Saving money really doesn't have to be hard. In fact, the most difficult part is letting go of the money in the first place. We all want to save, but we're often torn between going to that great sale this weekend and planning for a future that's many years away. So, let's take a look at a few simple steps that should make it easy enough for anyone to save the money they'll need for a secure and comfortable retirement:

Think about your retirement goals. What do you want to do after you retire? If you want to travel, chances are that travel costs will have risen significantly by the time you're actually ready to get on that cruise ship.
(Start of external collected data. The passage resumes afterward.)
DFT results

- gaseous Ni(SiH2Cl)Cl: ωB97M-V//ωB97X-D3(BJ) (remark: a species has a lower, rearranged form) singlet–triplet gap (ET − ES) 24.0 kJ mol⁻¹
- amorphous In-Zn oxide (In:Zn = 1:2), H that isn't a hydroxyl's at interstitial H (charge 0; with a neutral H atom or a hole on O): LAK on r2SCAN geometries (remark: a learned potential made the glass; such forms are almost never the stable ones; some sites aren't minima in HSE06; most sites ionize in HSE06) ⟨a_iso(¹H)⟩ over 12 sites 652 MHz, A_iso(¹H) (min. of 12 sites) 295 MHz, max. a_iso(¹H) over 12 sites 1186 MHz, standard deviation (1σ) of the ¹H isotropic hyperfine coupling constant over 12 sites 214 MHz, isotropic ¹H hyperfine coupling (mean over the 4 sites where it's bonded to 1 In and 1 Zn) 656 MHz, isotropic ¹H hyperfine coupling (mean over the 4 sites where it's bonded to 2 Zn) 485 MHz
- vacant N site close to the coherent, pseudomorphic Al₀.₂₅Ga₀.₇₅N/GaN(0001) interface, 4.2 Å into the GaN from interface 1 (Ga-face (0001) GaN against Al₀.₂₅Ga₀.₇₅N), site bonded to 4 Ga: HISS (remark: one site in one model; a metastable level in HSE06; the same calculation in HSE06 missed its lab check) (+3/+2) charge transition level above the VBM of GaN 0.93 eV, (+2/+1) charge transition level above the VBM of GaN 0.87 eV
- the aqueous equilibrium C4H5O6⁻ ⇌ C4H4O6²⁻ + H⁺, ligand, in any protonation state: L-tartrate: DLPNO-CCSD(T)/CBS//B3LYP-D4 plus ωB97M-V/SMD solvation with no outer waters and a literature proton hydration energy (remark: the same calculation in ωB97M-V/SMD missed its lab check; the method's mean absolute error on like measurements is 3.2 log units) pK_a at 25 °C 6.4
- clean InP(001)-(2×4) in the mixed-dimer model, neutral Bi atom on P's site, in-plane supercell area 2.77 nm²: rev-vdW-DF2//r2SCAN+rVV10 (remark: r2SCAN+rVV10 missed its lab check) segregation energy from the seventh atomic layer to the top atomic layer (negative if favourable) -1.24 eV, segregation energy from the seventh atomic layer to the third atomic layer (negative if favourable) -0.59 eV, segregation energy from the seventh atomic layer to the fifth atomic layer (negative if favourable) -0.15 eV
- adsorbate-free Cu(111), Zn atom (in CH3Zn; bonded to C, and to 3 Cu of the surface) of reacted ZnMe2 (split into CH3Zn (on Cu) and CH3 (on Cu)), surface concentration Γ = 1.14 nm⁻²: RPBE ΔSCF on r2SCAN+rVV10 geometries (remark: not checked against measurements; other products may be lower) core-level Zn 2p3/2 binding-energy shift (relative to Zn bonded to 2 C in gaseous ZnMe2, after adding the adsorbate-free surface's work function) -2.66 eV
- the gas-phase reaction MgBr → Mg + Br: PBE0-D3(BJ) R(Mg-Br_LG) in the reactant, LG = leaving group 2.363 Å, total Wiberg-Mayer bond index to the leaving ligand 0.39, relaxed force constant of the bond that breaks 145 N/m, QTAIM charge of the leaving ligand in the reactant -0.85 e, electronic dissociation energy to frozen fragments 280 kJ mol⁻¹
- amorphous In-Ga-Zn oxide (In:Ga:Zn = 2:1:1), O atom (bonded to 2 Ga and 1 Zn; 3.89 Å from the defect) at interstitial H (charge +1; as a hydroxyl; nearest metals Zn at 2.3 Å, Ga at 2.4 Å, Zn at 2.9 Å, Zn at 3.0 Å and In at 3.0 Å): LAK on r2SCAN geometries (remark: such values missed their lab check; a learned potential made the glass; the structure isn't a minimum in HSE06) ¹⁷O C_Q 4.50 MHz
- amorphous ZrO₂ with one added Na atom, net charge +1, mean of per-cell minimum-energy sites: r2SCAN meta-GGA (remark: this method missed its lab check; a learned potential made the glass) dNN of Na 2.23 Å
- Hf₀.₅Zr₀.₅O₂ (polar orthorhombic Pca2₁) doped with La on 6.25% of the cation sublattice and charge-balanced by vacancies on 1.56% of O sites, (111) thin film under -2% biaxial strain, one quasirandom Hf₁₅Zr₁₅La₂O₆₃ supercell: r2SCAN+rVV10 (remark: not checked against measurements) mean static dielectric constant at fixed strain 24.6, static relative permittivity εr along the film normal at constant strain 28.0, tr(ε∞)/3 4.87, static dielectric constant along the long a axis at fixed strain 23.9, κ along b (static, fixed strain) 23.8, static dielectric constant parallel to the polarization axis c at constant strain 26.0
- indium phosphide, tin substituting for indium (Sn_In), charge state +1: r2SCAN meta-GGA on-site IFC of Sn (isotropic) 10.8 eV/Å²
- reaction [Co(H₂O)₆]²⁺ + S₂O₃²⁻ ⇌ [Co(S₂O₃)(H₂O)₅] + H₂O in aqueous solution, ligand, in any protonation state: thiosulfate: PBE0-D3(BJ)/SMD//B3LYP-D4 with 12 explicit outer waters (remark: the same calculation in ωB97M-V/SMD missed its lab check; the method's mean absolute error on like measurements is 2.2 log units) log K for binding at 25 °C 8.0
- reaction AlCl₂(NiPr₂)(g) → AlCl₂(g) + NiPr₂(g): r2SCAN-D4//ωB97X-D3(BJ) (remark: not checked against measurements) BDE(0 K) 3.61 eV
- Pd₅CdAs (P4/mmm, tetragonal), structure optimized with r2SCAN: r2SCAN + Boltzmann transport with a constant relaxation time (remark: this method missed its lab check on Hall coefficients for a constant mean free path; a component's sign depends on the scattering that is assumed) low-field Hall coefficient R0 for H ∥ a at T = 295 K 1.44 ×10⁻¹⁰ m³/C, low-field ordinary Hall coefficient RH at 295 K for B ∥ c -1.31 ×10⁻¹⁰ m³/C, ordinary Hall effect (OHE) coefficient averaged over orientations at 295 K (weak field, negative for electrons) 0.522 ×10⁻¹⁰ m³/C
- 4H-SiC(0001) with 1 ML of OH (one atop each surface Si), reaction O-H* + Hf(NMe2)4 → O-Hf(NMe2)3* + HNMe2 (with further changes of bonds; Hf(NMe2)4 = tetrakis(dimethylamido)hafnium), 0.98 nm² supercell, gas pressure 10 Pa: transition-state theory on HSE06-D3(BJ)//r2SCAN+rVV10 (remark: r2SCAN+rVV10 missed its lab check on sticking probabilities; no saddle was found; on the hexagonally stacked one of this polytype's two terraces) lg of the reactive collision probability at the surface at 250 °C -1.4
- rocksalt MgO/CaO (001) superlattice, alternating 2 and 2 cation planes, zero stress: r2SCAN+rVV10 (remark: not checked against measurements) energy relative to 0.5 rock-salt MgO + 0.5 rock-salt CaO 237.4 meV per formula unit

If you want to own a beach house or spend half the year in a warmer climate, you will need to have the money available to free you up to do just that. Setting a goal gives you and your financial planner a place to start.

Contribute all that you can to your employer's retirement plan. If you are closer to retirement age than some of your co-workers, you will likely want to contribute more of your income to the plan. You should at least contribute up to the maximum percentage that the company is willing to match. A good way to save more is to increase your plan contribution whenever you get a raise. Instead of using the extra money for other things, add one- or two percent more to the amount deducted from your check for your retirement account.

Consider your spouse's retirement plan. As partners, both of your retirement plans will feed into the amount of money you'll have to live on after you stop working. Be sure that your spouse is following the same guidelines so that you both are getting the most out of your plans.

Look at the diversification options. While a savings account-type of option for your 401(k) is safe and will (hopefully) earn you around 3.5% in return, a more diversified picture with a mix of high-, moderate- and low risk stocks or mutual funds will make the most of your money. Always keep in mind what they say about putting all of your eggs in one basket.

Carefully examine at your Social Security Statement. You should receive a Personal Earnings and Benefit Estimate Statement each year from the Social Security Administration. It will tell you what your benefits should be based on your earnings-to-date and the amount of Social Security taxes that you've paid. If the figures don't seem right to you, contact them immediately.